Set the connection URL for Federator as follows:

JDBC URL|ConfigFile=&lt;path&gt;/jdbc_query.properties

Example:

jdbc:redshift://redshift.aws.com/sales|ConfigFile=/opt/sisense/storage/connectors/federator/jdbc_query.properties

Note:

The connection URL can contain dynamic elements from the tenantdetails.csv file.

For example:

jdbc:redshift://redshift.aws.com/&lt;tenant&gt;|ConfigFile=/opt/sisense/storage/connectors/federator/jdbc_query.properties

Troubleshooting

Connection Error - Could Not Connect to DB. java.lang.ClassNotFoundException:

Check the following

  • The JDBC driver JAR file for the database is uploaded to the jdbcdrivers folder
  • additionalClassPaths entry is added to the descriptor.json file
  • The connector pod was restarted after the settings were made

Can connect but do not see any tables.

Check the following:

  • The ConfigFile property is appended to the JDBC URL
  • The tenantdetails.csv file and the jdbc_query.properties file exist
  • The SQL queries in jdbc_query.properties are valid.
  • Detailed error message can be found on the logs for the connector pod

Viewing Logs

Logs are located in:

/var/log/sisense/sisense/&lt;connector pod logs&gt;

You can also check the logs within the connector pod:

kubectl -n sisense logs &lt;connector pod name&gt; --since=5m

FAQs

  1. Is there a limitation on the number of data sources or schemas I can connect to?

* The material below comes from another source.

is only a rough measure of the saddle's energy from the gas. RPBE has no dispersion term, so can put a state that dispersion binds, as it does a large adsorbed molecule, far too high. The methods' agreement is therefore also counted without it."], "members": [{"member": "Ga(CH₃)₃(g) → Ga(CH₃)₂* + CH₃*", "r²SCAN+rVV10": -3.53, "HSE06-D3(BJ)": -3.88, "rev-vdW-DF2": -3.18, "RPBE": -2.32, "ωB97M-V": -3.75}, {"member": "Ga(C₂H₅)₃(g) → Ga(C₂H₅)₂* + C₂H₅*", "r²SCAN+rVV10": -3.93, "HSE06-D3(BJ)": -4.36, "rev-vdW-DF2": -3.5, "RPBE": -2.34, "ωB97M-V": -4.18}, {"member": "H₂(g) → H* + H*", "r²SCAN+rVV10": -2.57, "HSE06-D3(BJ)": -2.73, "rev-vdW-DF2": -2.39, "RPBE": -2.34, "ωB97M-V": -2.71}, {"member": "H₂O(g) → OH* + H*", "r²SCAN+rVV10": -3.79, "HSE06-D3(BJ)": -3.81, "rev-vdW-DF2": -3.54, "RPBE": -3.33, "ωB97M-V": -3.85}, {"member": "In(CH₃)₃(g) → In(CH₃)₂* + CH₃*", "note": "Its own record lists a doubt.", "r²SCAN+rVV10": -2.35, "HSE06-D3(BJ)": -2.68, "rev-vdW-DF2": -2.26, "RPBE": -1.6, "ωB97M-V": -2.51}, {"member": "NH₃(g) → NH₂* + H*", "r²SCAN+rVV10": -3.17, "HSE06-D3(BJ)": -3.24, "rev-vdW-DF2": -2.95, "RPBE": -2.73, "ωB97M-V": -3.27}, {"member": "SiH₄(g) → SiH₃* + H*", "note": "Its own record lists a doubt.", "r²SCAN+rVV10": -3.06, "HSE06-D3(BJ)": -3.36, "rev-vdW-DF2": -2.85, "RPBE": -2.27, "ωB97M-V": -3.28}], "agreement": {"margin": 0.03, "all methods but RPBE": {"on_each_member's_sign": {"agree": 7, "disagree": 0}, "on_each_pair's_order": {"agree": 18, "disagree": 3}}, "all methods": {"on_each_member's_sign": {"agree": 7, "disagree": 0}, "on_each_pair's_order": {"agree": 12, "disagree": 6, "too_close_to_tell": 3}}, "HSE06-D3(BJ) against r²SCAN+rVV10": {"on_each_member's_sign": {"agree": 7, "disagree": 0}, "on_each_pair's_order": {"agree": 19, "disagree": 2}, "mean_difference": -0.237, "mean_absolute_difference_as_percent_of_the_mean_size": 7.4, "mean_absolute_difference_in_changes_between_members_as_percent_of_their_mean_size": 25.6}, "rev-vdW-DF2 against r²SCAN+rVV10": {"on_each_member's_sign": {"agree": 7, "disagree": 0}, "on_each_pair's_order": {"agree": 20, "disagree": 1}, "mean_difference": 0.247, "mean_absolute_difference_as_percent_of_the_mean_size": 7.7, "mean_absolute_difference_in_changes_between_members_as_percent_of_their_mean_size": 18.3}, "ωB97M-V against r²SCAN+rVV10": {"on_each_member's_sign": {"agree": 7, "disagree": 0}, "on_each_pair's_order": {"agree": 20, "disagree": 0, "too_close_to_tell": 1}, "mean_difference": -0.164, "mean_absolute_difference_as_percent_of_the_mean_size": 5.1, "mean_absolute_difference_in_changes_between_members_as_percent_of_their_mean_size": 11.6}, "RPBE against r²SCAN+rVV10": {"on_each_member's_sign": {"agree": 7, "disagree": 0}, "on_each_pair's_order": {"agree": 14, "disagree": 4, "too_close_to_tell": 3}, "mean_difference": 0.781, "mean_absolute_difference_as_percent_of_the_mean_size": 24.4, "mean_absolute_difference_in_changes_between_members_as_percent_of_their_mean_size": 77.8}}}]}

    There is no limit, the only limit is the total number of rows across all the tenants.

  2. Where does the unioned data reside before creating the table inside the ElastiCube? Is it cached on the server?

    There is no UNION in the Federator. The Federator runs individual queries in sequence and passes the data to the ElastiCube , row by row.

    There is no caching or buffering in memory or on disc.

  3. All my tenants are on the same database. Should I UNION the tables in the import query or use the Federator? What would be the advantage and disadvantage of using the Federator?

    The Federator supports incremental loads at the tenant level. A single UNION query will not support this.

    Management and setup is also much easier in the Federator than doing a UNION for each table. For example, if you add 20 schemas and then want to add the 21st schema, for the UNION method you will have to go to the ElastiCube , change every table, and rebuild the entire cube. In the Federator, you only need to add a single line in the tenantdetails.csv file.

  4. Can I Federate data across different database vendors (e.g. SQL Server and Postgres)?

    No, you cannot federate data across different vendors in a single table. You can have multiple federations in an ElastiCube . For example, Table 1 (multiple SQL Server databases) Table 2 (multiple Postgres databases).
    For this you need to create multiple sets of property and CSV files.

  5. If my ElastiCubes get too large, can I split the Federations into multiple ElastiCubes?

    Yes, you can. Create multiple sets of property and CSV files, and then use the Dynamic ElastiCube plugin from the Sisense Market Place to have your dashboards switch from one ElastiCube to another, based on the tenant.

  6. Is the Federator data size-sensitive?

    The Federator is only sensitive to data size as far as the data size limits of the ElastiCube are concerned.

  7. What data sources can I use in the Federator?

    The following databases (via their JDBC Drivers) are supported:

    • "com.microsoft.sqlserver.jdbc.SQLServerDriver"
    • "oracle.jdbc.driver.OracleDriver"
    • "com.ibm.as400.access.AS400JDBCDriver"; "com.ibm.db2.jcc.DB2Driver"
    • "com.simba.athena.jdbc.Driver"
    • "org.postgresql.Driver"
    • "com.mysql.jdbc.Driver"
    • "com.amazon.redshift.jdbc42.Driver"
    • "net.snowflake.client.jdbc.SnowflakeDriver"